If I came with impossibly high goals, what I experienced was beyond my, or anyone's, dreams. The trip was organized in less than a month. Three weeks of outreach, and I was working with members of the Iraqi National Symphony Orchestra, Youth Orchestra, Iraqi Film Center, TEDx Baghdad, Iraqi Culture Day,World Peace Day, I CARE, Tawasin Cultural Society, Sada, and more.
I can't say I wasn't scared. The monthly death toll was its highest in 5 years, and my Arabic minimal. In Baghdad, it's said three in ten taxi drivers deliver unaccompanied foreigners to kidnappers.
My native heritage and features were my passport into Iraqi society: the long Mesopotamian nose and square jaw protruding like the Ziggurat of Ur. I'm American of Iraqi descent with a large extended family in Baghdad and Mosul going back over a thousand years. But I had never been there. It was going to be an emotional homecoming.
Nearly a dozen artists and culture workers were at the Palestine Hotel an hour after I arrived to set straight to work. My stay would be short. We had to start shooting the next morning. I'd meet and interview as many young change-makers as I could Wednesday and Thursday. On Friday, we planned a flash-mob style video shoot outside in Abu Nawas Park.

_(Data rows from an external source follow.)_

Relaxed structures: GaAlO3

Hydrostatic pressure was applied to GaAlO3. The atoms and the lattice relaxed at each pressure.

GaAlO3 (R-3), at 4 GPa, relaxed in PBE (Quantum ESPRESSO):
{"group": "R-3", "cell": {"a": 4.907, "c": 13.318}, "sites": [["Al", "6c", 0, 0, 0.151], ["Ga", "6c", 0, 0, 0.3593], ["O", "18f", 0.0111, 0.3104, 0.753]]}

GaAlO3 (R-3), at 8 GPa, relaxed in PBE (Quantum ESPRESSO):
{"group": "R-3", "cell": {"a": 4.882, "c": 13.233}, "sites": [["Al", "6c", 0, 0, 0.1509], ["Ga", "6c", 0, 0, 0.3592], ["O", "18f", 0.0113, 0.7008, 0.7529]]}

GaAlO3 (R-3), at 12 GPa, relaxed in PBE (Quantum ESPRESSO):
{"group": "R-3", "cell": {"a": 4.858, "c": 13.153}, "sites": [["Al", "6c", 0, 0, 0.1509], ["Ga", "6c", 0, 0, 0.3592], ["O", "18f", 0.0115, 0.3107, 0.7528]]}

Life isn't easy in Baghdad. Organizing anything is an Augean task. Bombings happen constantly, checkpoints move, and it often takes an hour to drive a mile. Innocent people lose their lives in scores on a regular basis. But, Iraqis take the chaos in stride together. It's as though the war has produced a nation of Zen masters.

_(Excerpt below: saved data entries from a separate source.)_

Relaxed structures: GaBN2

Films of GaBN2 with (11-20) faces were cut to different thicknesses. Each has the bulk's composition, and bare surfaces. Indices refer to the conventional cell of the ordered crystal (R3m). On the cubic axes of the simpler crystal in which B and Ga aren't told apart, (11-20) is of the type {110}. The in-plane lattice was held at the bulk's, and all atoms relaxed.

The (11-20) surface of GaBN2 (R3m), 4.3 Å film, relaxed in PBEsol (Quantum ESPRESSO):
12
Lattice="5.0501 0.0024 0 -1.6452 4.7101 0 0 0 15.8813" pbc="T T F"
N -0.541 4.207 6.332
Ga 4.156 2.404 6.508
N 2.478 1.597 6.66
B 2.321 0.124 6.8
N 0.256 1.815 7.941
B 1.706 2.278 7.941
N 1.597 4.018 7.941
Ga -1.632 4.678 7.941
B 2.321 0.124 9.082
N 2.478 1.597 9.222
Ga 4.156 2.404 9.373
N -0.541 4.207 9.55

The (11-20) surface of GaBN2 (R3m), 5.8 Å film, relaxed in PBEsol (Quantum ESPRESSO):
16
Lattice="5.0501 0.0024 0 -1.6452 4.7101 0 0 0 17.3219" pbc="T T F"
N -0.53 4.235 6.225
Ga 4.048 2.48 6.466
B 2.385 0.031 6.751
N 2.487 1.528 6.759
N 1.755 3.896 7.345
B 1.522 2.428 7.353
Ga 0.045 0.011 7.758
N 0.205 1.886 7.837
N -0.618 4.241 9.485
Ga -0.778 2.366 9.564
B 2.344 0.073 9.969
N 2.578 1.541 9.977
B 1.562 2.386 10.571
N 1.664 3.883 10.563
Ga 4.871 0.125 10.856
N 0.293 1.88 11.097

The (11-20) surface of GaBN2 (R3m), 7.2 Å film, relaxed in PBEsol (Quantum ESPRESSO):
20
Lattice="5.0501 0.0024 0 -1.6452 4.7101 0 0 0 18.7625" pbc="T T F"
N -0.502 4.24 6.305
Ga 4.151 2.448 6.508
N 2.515 1.6 6.826
B 2.337 0.113 6.915
Ga 3.397 4.693 7.821
N 0.231 1.826 7.88
B 1.676 2.281 7.985
N 1.573 4.041 7.981
N 2.356 1.723 9.381
Ga 4.208 2.31 9.381
N -0.639 4.185 9.381
B 0.802 4.67 9.381
B 1.676 2.281 10.778
N 1.573 4.041 10.781
N 0.231 1.826 10.883
Ga 3.397 4.693 10.942
B 2.337 0.113 11.848
N 2.515 1.6 11.936
Ga 4.151 2.448 12.254
N -0.502 4.24 12.458

The (11-20) surface of GaBN2 (R3m), 8.6 Å film, relaxed in PBEsol (Quantum ESPRESSO):
24
Lattice="5.0501 0.0024 0 -1.6452 4.7101 0 0 0 20.2031" pbc="T T F"
N -0.476 4.249 6.288
Ga 4.155 2.462 6.507
B 2.359 0.1 6.933
N 2.536 1.598 6.883
Ga 3.402 4.707 7.779
N 0.232 1.836 7.878
B 1.67 2.305 7.984
N 1.597 4.022 7.96
N -0.644 4.184 9.334
Ga 4.193 2.317 9.374
N 2.352 1.712 9.466
B 0.783 4.673 9.452
N 1.529 4.067 10.737
B 1.606 2.318 10.751
Ga 3.37 4.672 10.829
N 0.178 1.829 10.869
N 2.419 1.667 12.244
B 0.848 4.66 12.219
N -0.59 4.191 12.325
Ga 4.225 2.352 12.424
B 1.537 2.455 13.27
N 1.713 3.953 13.32
Ga 4.978 0.107 13.696
N 0.347 1.894 13.916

The Sunni, Shia, and Christian youth working with me were eager to be involved in something positive. They have unlimited energy. They don't just want, they desperately need a great call for unity to rise from the ashes and change their world. They support each other. These youth may be our greatest hope.
Over the next two days we shoot numerous interviews with everyone from musicians and graffiti artists to development workers and architects. All of them are trying, in their own ways, to change things for the better, to rebuild their fracturing society.
People tell me, "Outsiders always come to report on us. But this is the first time someone's come here to work with us, to tell our stories."
For the music video, we shoot in Zawra Park,al Rashid Street, on the banks of the Tigris on the sun cracked alluvial clay. It's illegal to film in most places, but we shoot anyhow, slipping in quickly with small camera and no set-up. We want to show a side of Iraq the outside world hasn't seen, a beautiful side: the majority of everyday people that are holding things together.
Friday came and we started at the Wasfi Center in Mansoor, where hundreds of kids learn music to transcend the chaos. I explained the vision quickly and handed out paper and markers. Their messages were mind-blowing. Children of war have the language of peace on the tips of their tongues. They're just waiting for someone to hear them.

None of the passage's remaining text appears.